Another chapter in the saga began Tuesday with the official launch of the newly established National Broadcast Orchestra. At the Chan Centre’s Telus Studio Theatre, plans were revealed for the new ensemble’s first performances and projects.

The reconstituted ensemble no longer has administrative ties to the CBC, although it is said to enjoy a productive relationship that will extend to future broadcasts and other projects.

Alain Trudel, conductor of the CBCRO in its last days, has put his reputation on the line backing the new model, which is supposed to “carry on the spirit of the disbanded CBC Radio Orchestra,” particularly its mandate to perform orchestral music by Canadian composers.

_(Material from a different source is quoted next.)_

## alpha-PbO2-type CaCl2
derived from first-order quasi-harmonic phonons in HSE06 (with r2SCAN's k-mesh correction) results
thermal expansion mismatch (HSE06 mean αL at 300 K vs. 17 × 10⁻⁶/K): 2.83 ppm/°C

formula	symmetry	theory	remark	reduction in E_g,dir − E_g (HSE06) for a 1% increase in volume [meV]
Ca2NdNbO6	P2_1	derived from HSE06 under pressure (with r2SCAN's cells and pressures)	4f levels left out	2.3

“It’s not going to be easy,” Trudel said in a break right before the press conference, “but it is essential for Canadian talent: composers, performers, and conductors.”

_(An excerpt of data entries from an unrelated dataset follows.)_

First-principles data

| Formula | Space group | Case | Method | Result |
|---|---|---|---|---|
| Pb2Cd3S4Se | Imm2 | -0.75% biaxial strain in the (001) plane | PBEsol | longest Pb bond length in the first coordination shell 2.905 angstrom; strain component in the direction normal to (001) 1.048 % |
| Pb2O3 (dilead trioxide) | Cmcm | - | PBEsol | longest Pb bond length in the first coordination shell 2.887 angstrom |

Simulation summary

We ran DFT (r2SCAN) on the Hf-Cu compound HfCu3 (space group No. 225) and found that its volume is 14 Å³/atom.
We ran r2SCAN+rVV10 on beryllium dichloride (space group No. 142) and found that its volume is 21 Å³/atom. In the lab, BeCl2 (I41/acd) shows a volume of 21.09 Å³/atom (diffraction).
We ran r2SCAN+rVV10 on AlCdSbTe (space group No. 9) and found that its volume is 32 Å³/atom.
We ran hybrid DFT (HSE06) on InAl4N5 (space group P21) and found that its volume is 11 Å³/atom.
When Ir3GeTe (space group P4/nmm) is calculated with r2SCAN+rVV10, the volume is 19 Å³/atom.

The ensemble intends to be a new orchestra for a new age, offering live performances and traditional radio broadcasts but adding high-definition video projects and internet broadcasts into the mix. The whole idea is to redefine what a national broadcast orchestra is in a 21st century context: there will be performances, but not in the accepted sense of a regular series of concerts in a specific locale.

If all the details have yet to be worked out, it’s because nothing quite like this has ever been tried in Canada before. Classical music is still in its infancy as far as new media are concerned and, with all the goodwill in the world, the NBO will succeed — or fail — depending on how well it can capture new audiences.

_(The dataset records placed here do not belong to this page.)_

With PET-MAD-S 1.6 (machine-learned potential), we obtain for CoNiSi4 in R-3m (biaxial ε_∥ = -0.8%, (0001) plane) a volume of 12.5 Å³/atom.
Calculations on Sr2ZrPbO6 in Fm-3m with MACE-MPA-0 (machine-learned potential) yield a polycrystalline longitudinal sound velocity of 6.031 km/s, a transverse sound velocity v_t of the polycrystalline aggregate of 3.255 km/s and a θ_D from elastic constants of 436.7 K.
Calculations on ordered Ga0.5Al0.5Bi in P3m1 (under uniaxial strain of -0.8% in the [0001] direction) with GGA-PBEsol (remark: without LO-TO splitting) yield a highest-frequency Γ mode without LO–TO splitting of 285 cm^-1.
Calculations on Co2AgCu2 in R-3m with r²SCAN yield a volume of 12.5 Å³/atom.
With GGA-PBEsol, we obtain for ordered Sn0.1Ge0.6Si0.3 in Cm a volume of 22.9 Å³/atom.
Calculations on HfSnSe4 in Pmn21 (P = 20 GPa) with PET-MAD-S 1.6 (machine-learned potential) yield a volume of 20.8 Å³/atom.
With LDA, we obtain for Cs4WTeO6 in P3 (under +4.5% shear between [1-100] and [11-20]) a calculated energy gap of 2.10 eV.
With PBEsol0, we obtain for Li2FeO3 in Cmc21 (biaxial ε_∥ = +1%, (100) plane) (remark: doubtful: the step to a band edge, which was taken from another method's bands, may not hold here) a calculated energy gap of 2.94 eV.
orthorhombic Al2Fe3 (space group Fdd2, no. 43) was studied in DFT (PBEsol), where its density of states within about 0.2 eV of the Fermi level equals 0.776 states/eV per atom, its spin polarisation near the Fermi level equals -36.70 % and its largest spin moment on one atom equals 2.085 μB.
Simulation summary

Task: estimate the r²SCAN result for ScTi₂NbN₄ (P2/m, #10).
Answer: resistivity times mean free path along worst axis 10.7 ×10⁻¹⁶ Ω m²

Q: What does r2SCAN+rVV10 shifted to the HSE06 gap give for La₂Te₂S (Cmc2₁, #36)?
A: The calculated onset above band gap is 0.33 eV, the onset of direct absorption at 10 per μm is 2.73 eV, the direct absorption at 589 nm is 0.73 per μm and the efficiency of an ideal solar cell 0.5 μm thick by direct absorption is 19.3 %.

Q: What does r²SCAN give for Ca6Al7O16F (I-42d)?
A: The electron density of states mass is 0.56 m_e, the effective density of conduction states at 300 K is 1e+19 per cm³, the distance to the next conduction band is 1.15 eV, the hole mass is 8.6 m_e, the hole density of states mass is 9.2 m_e and the effective density of valence states at 300 K is 7e+20 per cm³.

Q: What does r²SCAN give for La₂Mg₆Zn₃ (P6̄2m, #189)?
A: The nearest neighbours (Mg–Zn) is 2.64 Å and the nearest neighbours (La–Zn) is 3.38 Å.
Computed values

formula	case	functional	remark	quadrupole coupling C_Q of ⁷¹Ga [MHz]
InGaZnO4 (amorphous)	Ga atom (bonded to 5 O; 3.83 Å from the defect) at an O vacancy (charge +2; the missing O was bonded to 1 In and 3 Zn; nearest metals Zn at 2.0 Å, Zn at 2.1 Å, In at 2.3 Å, Zn at 2.6 Å and In at 3.2 Å)	LAK on r2SCAN geometries	such values missed their lab check; a learned potential made the glass	-20.2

Although it has been almost a year since Trudel conducted the group, he found working with the ensemble “like we had rehearsed yesterday.”

Then, after the briefest bit of speechifying, Trudel allowed his musicians to speak for themselves, and in their most eloquent way: a cracking good example of neo-Neo-Classicism from contemporary composer Michael Oesterle, then the first movement from Prokofiev’s irrepressible Classical Symphony, every bit as polished and professional as one would have heard in the CBCO days.

The orchestra plays on Saltspring Island tonight, a program featuring Prokofiev, Haydn (his first symphony and the popular Trumpet Concerto, with Jens Lindemann) and Canadian works, including Rodney Sharman’s Scarlattiana.

The formal debut — in the orchestra’s new home, the Chan Centre — is slated for Jan. 8, 2010, a concert to be broadcast by the CBC. Designed as a fundraiser for the “fledgling” ensemble, it will feature the premiere of a CBC-commissioned work from Oesterle plus veteran pianist Anton Kuerti in a performance of Beethoven’s so-called Piano Concerto No. 0, in fact a Kuerti-assembled compilation and orchestration from Beethoven sketches.

Although ultimately the group will be in a position to apply to funding agencies, the emphasis at the moment is on grassroots support. As Trudel points out, more than 100,000 people denounced the decision to disband the Radio Orchestra. Those supporters are now critical to the ensemble’s success.

“We’ve done what we can to this point,” he said. “Now it’s up to everyone to keep it going.”